■ DIRECTIONS FOR THIS TASK ■
According to the mail archive message about "RFA: Fix other/44566", which mailing list was copied in the "Cc" field?

■ TEXT BLOCK ■
______________________________

This is the mail archive of the gcc-patches@gcc.gnu.org mailing list for the GCC project.

Index Nav:	[Date Index] [Subject Index] [Author Index] [Thread Index]
Message Nav:	[Date Prev] [Date Next]	[Thread Prev] [Thread Next]
Other format:	[Raw text]

Re: RFA: Fix other/44566

From: Joern Rennecke <amylaar at spamcop dot net>
To: "Joseph S. Myers" <joseph at codesourcery dot com>
Cc: gcc-patches at gcc dot gnu dot org
Date: Sat, 26 Jun 2010 16:37:01 -0400
Subject: Re: RFA: Fix other/44566
References: <20100626061802.45a3nzzz4088o840-nzlynne@webmail.spamcop.net> <Pine.LNX.4.64.1006261615410.30463@digraph.polyomino.org.uk>

Quoting "Joseph S. Myers" <joseph@codesourcery.com>:

I should point out that the model I was thinking of in that analysis (of
the features supported by the multi-target toolchain) was somewhat
different from yours; the two overlap in what changes are needed, but each
model involves significant changes not needed by the other model.  Thus,
for several issues I identify, in your model they may well be less of an
issue because they relate to things you explicitly do not expect to work.
Nevertheless, I think they are relevant to understanding what the
limitations of any proposed approach are.

______________________________

■ SUPPLIED DATA ■
8.167563, 14.024959], [1.649067, 5.034209, 7.642725], [6.788272, 7.175684, 9.766966], [4.085006, 4.040816, 7.577417], [2.531611, 3.800554, 9.746663], [7.9109, 10.08054, 7.649521], [5.027345, 2.799163, 9.762962], [3.664187, 6.68069, 7.590427], [2.140598, 6.486373, 9.722837], [6.204927, 5.74154, 7.68273], [4.652147, 5.490669, 9.73772], [1.941677, 2.293861, 7.687375], [0.389962, 2.140332, 9.742204], [5.830054, 8.349431, 7.610415], [4.278052, 8.146425, 9.749919]]}}, {"cell": "Σ7(0001) twist boundary with one Mo", "site": "in place of one Ru, 0.0 Å from site 16, with like sites only 2.68 Å apart, 12 neighbours at 2.59–2.73 Å and the next at 3.68", "energy_from_the_grain_eV": -0.008, "k_mesh": [5, 5, 1], "energy_eV": -493889.56562737434, "stress_GPa": [[0.0698, -0.0003, 0.0205], [-0.0003, 0.0325, 0.3916], [0.0205, 0.3916, -1.1264]], "total_site_moment_bohr_magnetons": 0.0, "start_made_by": "relaxation in the learned potential PET-OMat", "start_angstrom": {"symbols": ["Ru", "Ru", "Ru", "Ru", "Ru", "Ru", "Ru", "Ru", "Ru", "Ru", "Ru", "Ru", "Ru", "Ru", "Ru", "Ru", "Ru", "Ru", "Ru", "Ru", "Ru", "Ru", "Ru", "Ru", "Ru", "Ru", "Ru", "Ru", "Ru", "Ru", "Ru", "Ru", "Ru", "Ru", "Ru", "Ru", "Ru", "Ru", "Ru", "Ru", "Ru", "Ru", "Ru", "Ru", "Ru", "Ru", "Ru", "Ru", "Ru", "Ru", "Ru", "Ru", "Ru", "Ru", "Ru", "Ru", "Ru", "Ru", "Ru", "Ru", "Ru", "Ru", "Ru", "Ru", "Ru", "Ru", "Ru", "Ru", "Ru", "Ru", "Ru", "Ru", "Ru", "Ru", "Ru", "Ru", "Ru", "Ru", "Ru", "Mo", "Ru", "Ru", "Ru", "Ru"], "cell": [[6.75925, 2.341473, 0.0], [1.35185, 7.024419, 0.0], [0.225308, 2.809767, 25.827049]], "positions": [[0.89616, 3.206295, 22.636795], [6.278453, 4.765746, 20.573106], [2.260465, 5.559931, 22.642412], [0.975578, 4.737905, 20.550508], [3.616433, 7.891195, 22.666563], [2.257614, 7.166122, 20.581917], [4.943645, 10.224585, 22.645276], [3.584563, 9.463454, 20.50577], [4.946538, 5.554433, 22.683786], [3.573011, 4.74572, 20.55303], [6.310127, 7.868298, 22.657397], [4.976446, 7.088943, 20.528027], [7.64763, 10.237018, 22.646488], [6.283173, 9.411701, 20.593343], [0.674285, 0.402641, 1.098043], [7.652969, 11.799581, 24.770914], [2.024434, 2.751783, 1.089925], [0.904836, 4.770721, 24.776048], [3.374073, 5.090194, 1.100571], [2.248985, 7.118856, 24.775054], [4.726163, 7.435495, 1.100798], [3.59645, 9.454956, 24.755845], [4.73131, 2.746983, 1.111874], [3.601963, 4.766847, 24.767404], [6.079456, 5.082534, 1.093587], [4.953536, 7.111649, 24.767286], [7.42307, 7.431092, 1.091556], [6.303061, 9.449852, 24.778173], [2.048931, 7.433818, 5.295708], [7.4317, 8.994524, 3.2344], [2.043302, 2.790691, 5.278674], [0.67987, 1.965096, 3.223376], [3.354276, 5.118164, 5.337679], [2.018373, 4.333007, 3.212039], [4.761472, 7.45776, 5.310999], [3.382331, 6.648923, 3.182137], [4.746783, 2.736652, 5.350303], [3.382414, 1.977954, 3.222679], [6.063959, 5.030753, 5.285046], [4.71138, 4.311259, 3.199921], [7.356077, 7.46123, 5.321817], [6.069409, 6.640595, 3.224282], [1.54772, 5.043639, 16.129799], [6.68786, 7.183981, 18.234016], [4.058098, 4.071463, 16.129448], [2.505754, 3.850918, 18.260085], [7.943113, 10.075375, 16.146583], [6.393617, 9.907113, 18.20027], [3.686668, 6.724905, 16.150183], [2.146393, 6.466258, 18.212996], [6.197158, 5.721643, 16.152267], [4.675271, 5.541479, 18.285466], [3.300909, 9.416044, 16.112786], [0.430719, 2.142768, 18.226871], [5.796803, 8.416211, 16.145008], [4.274138, 8.1726, 18.239672], [1.570855, 5.052601, 11.866243], [6.763454, 7.177439, 14.023804], [4.068688, 4.047364, 11.862183], [2.520798, 3.829972, 14.022593], [7.92618, 10.069348, 11.872958], [6.388166, 9.852588, 14.026892], [3.67833, 6.728313, 11.86471], [2.134692, 6.497933, 14.022575], [6.197212, 5.724267, 11.871232], [4.650768, 5.502674, 14.019903], [1.944292, 2.369491, 11.864368], [0.402582, 2.15285, 14.016992], [5.804956, 8.392071, 11.866551], [4.259882, 8.175219, 14.033968], [1.641378, 5.040749, 7.639338], [6.784992, 7.190248, 9.752984], [4.04753, 4.039964, 7.618747], [2.521797, 3.80872, 9.735084], [7.892937, 10.086069, 7.64893], [5.037324, 2.806785, 9.767724], [3.644292, 6.694548, 7.575373], [2.123459, 6.494168, 9.726597], [6.202844, 5.753336, 7.653797], [4.653173, 5.494839, 9.694413], [1.936626, 2.313213, 7.673632], [0.394684, 2.139297, 9.735331], [5.822089, 8.367674, 7.611905], [4.278208, 8.160181, 9.747285]]}, "relaxed_by_dft_angstrom": {"symbols": ["Ru", "Ru", "Ru", "Ru", "Ru", "Ru", "Ru", "Ru", "Ru", "Ru", "Ru", "Ru", "Ru", "Ru", "Ru", "Ru", "Ru", "Ru", "Ru", "Ru", "Ru", "Ru", "Ru", "Ru", "Ru", "Ru", "Ru", "Ru", "Ru", "Ru", "Ru", "Ru", "Ru", "Ru", "Ru", "Ru", "Ru", "Ru", "Ru", "Ru", "Ru", "Ru", "Ru", "Ru", "Ru", "Ru", "Ru", "Ru", "Ru", "Ru", "Ru", "Ru", "Ru", "Ru", "Ru", "Ru", "Ru", "Ru", "Ru", "Ru", "Ru", "Ru", "Ru", "Ru", "Ru", "Ru", "Ru", "Ru", "Ru", "Ru", "Ru", "Ru", "Ru", "Ru", "Ru", "Ru", "Ru", "Ru", "Ru", "Mo", "Ru", "Ru", "Ru", "Ru"], "cell": [[6.75925, 2.341473, 0.0], [1.35185, 7.024419, 0.0], [0.225308, 2.809767, 25.827049]], "positions": [[0.898107, 3.206259, 22.636333], [6.279768, 4.764647, 20.574778], [2.262006, 5.559378, 22.641647], [0.977644, 4.737886, 20.547787], [3.618342, 7.891183, 22.666628], [2.260193, 7.164902, 20.581952], [4.945966, 10.223453, 22.644605], [3.58491, 9.462938, 20.505698], [4.947411, 5.553942, 22.6836], [3.575541, 4.744125, 20.552534], [6.311091, 7.867625, 22.657914], [4.978415, 7.087359, 20.527707], [7.649451, 10.236245, 22.646169], [6.286952, 9.410025, 20.592438], [0.676051, 0.400968, 1.097443], [7.65506, 11.798967, 24.771023], [2.026284, 2.750441, 1.087567], [0.906442, 4.769677, 24.775769], [3.375641, 5.088595, 1.100124], [2.250705, 7.11877, 24.774697], [4.728118, 7.434154, 1.10002], [3.598304, 9.454249, 24.75625], [4.732407, 2.74508, 1.110749], [3.603924, 4.766168, 24.767542], [6.080598, 5.080924, 1.092637], [4.955269, 7.111105, 24.76797], [7.425282, 7.429944, 1.091523], [6.305441, 9.449388, 24.777485], [2.048201, 7.430477, 5.297719], [7.433082, 8.992967, 3.23525], [2.046864, 2.787817, 5.280565], [0.682055, 1.962791, 3.222912], [3.349472, 5.115345, 5.339075], [2.020326, 4.328556, 3.213131], [4.763129, 7.451984, 5.30853], [3.383966, 6.646908, 3.183635], [4.745696, 2.731337, 5.354891], [3.38349, 1.974276, 3.220951], [6.065035, 5.024587, 5.285712], [4.713046, 4.307794, 3.201158], [7.357319, 7.457188, 5.319899], [6.071377, 6.636464, 3.223044], [1.546004, 5.043778, 16.128512], [6.6862, 7.185287, 18.234775], [4.056972, 4.071687, 16.126976], [2.503584, 3.852356, 18.261421], [7.941812, 10.076518, 16.146723], [6.394061, 9.91137, 18.201156], [3.684992, 6.725924, 16.147692], [2.142984, 6.466392, 18.209917], [6.195813, 5.723488, 16.149491], [4.672012, 5.541989, 18.2752], [3.300795, 9.416372, 16.11599], [0.429771, 2.143603, 18.226777], [5.795653, 8.417862, 16.145547], [4.273221, 8.171744, 18.24077], [1.569998, 5.054398, 11.863935], [6.760469, 7.179361, 14.024933], [4.065234, 4.045478, 11.864464], [2.518203, 3.832417, 14.024573], [7.924927, 10.070857, 11.868853], [6.389112, 9.854667, 14.028226], [3.674964, 6.734391, 11.863572], [2.13391, 6.496228, 14.022459], [6.199617, 5.725914, 11.869056], [4.649468, 5.503154, 14.012665], [1.943134, 2.370671, 11.863226], [0.399966, 2.152964, 14.019939], [5.803719, 8.39468, 11.864471], [4.260467, 8.176365, 14.034309], [1.643246, 5.045598, 7.641221], [6.786498, 7.188482, 9.751735], [4.04496, 4.039477, 7.619035], [2.523428, 3.811805, 9.733232], [7.894015, 10.091704, 7.648453], [5.0313, 2.808771, 9.766536], [3.645776, 6.701349, 7.577275], [2.125296, 6.501699, 9.725991], [6.197139, 5.759034, 7.652204], [4.646912, 5.494137, 9.71402], [1.932101, 2.315146, 7.679439], [0.389221, 2.145918, 9.73442], [5.818631, 8.369547, 7.61695], [4.277142, 8.161799, 9.748919]]}}], "run_times": ["r²SCAN lattice constants in the DFT code (2 atoms): 54 s on 16 vCPUs (Intel Xeon).", "r²SCAN equation of state in the DFT code (2 atoms): 19 s on 16 vCPUs (AMD EPYC).", "vibrations with the learned potential PET-OMat (96 atoms): 56 s on 16 vCPUs (AMD EPYC).", "search for sites, and vibrations, with the learned potential PET-OMat, 4 runs (80 to 96 atoms): 82 to 173 s each on 16 vCPUs (AMD EPYC).", "r²SCAN relaxation, 13 runs (80 to 96 atoms): 39 to 821 s each on 16 vCPUs (AMD EPYC, Intel Xeon).", "search for the boundary's structure with the learned potential PET-OMat, 3 runs (80 to 88 atoms): 65 to 67 s each on 16 vCPUs (AMD EPYC)."]}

______________________________

■ TASK SOLUTION ■
gcc-patches at gcc dot gnu dot org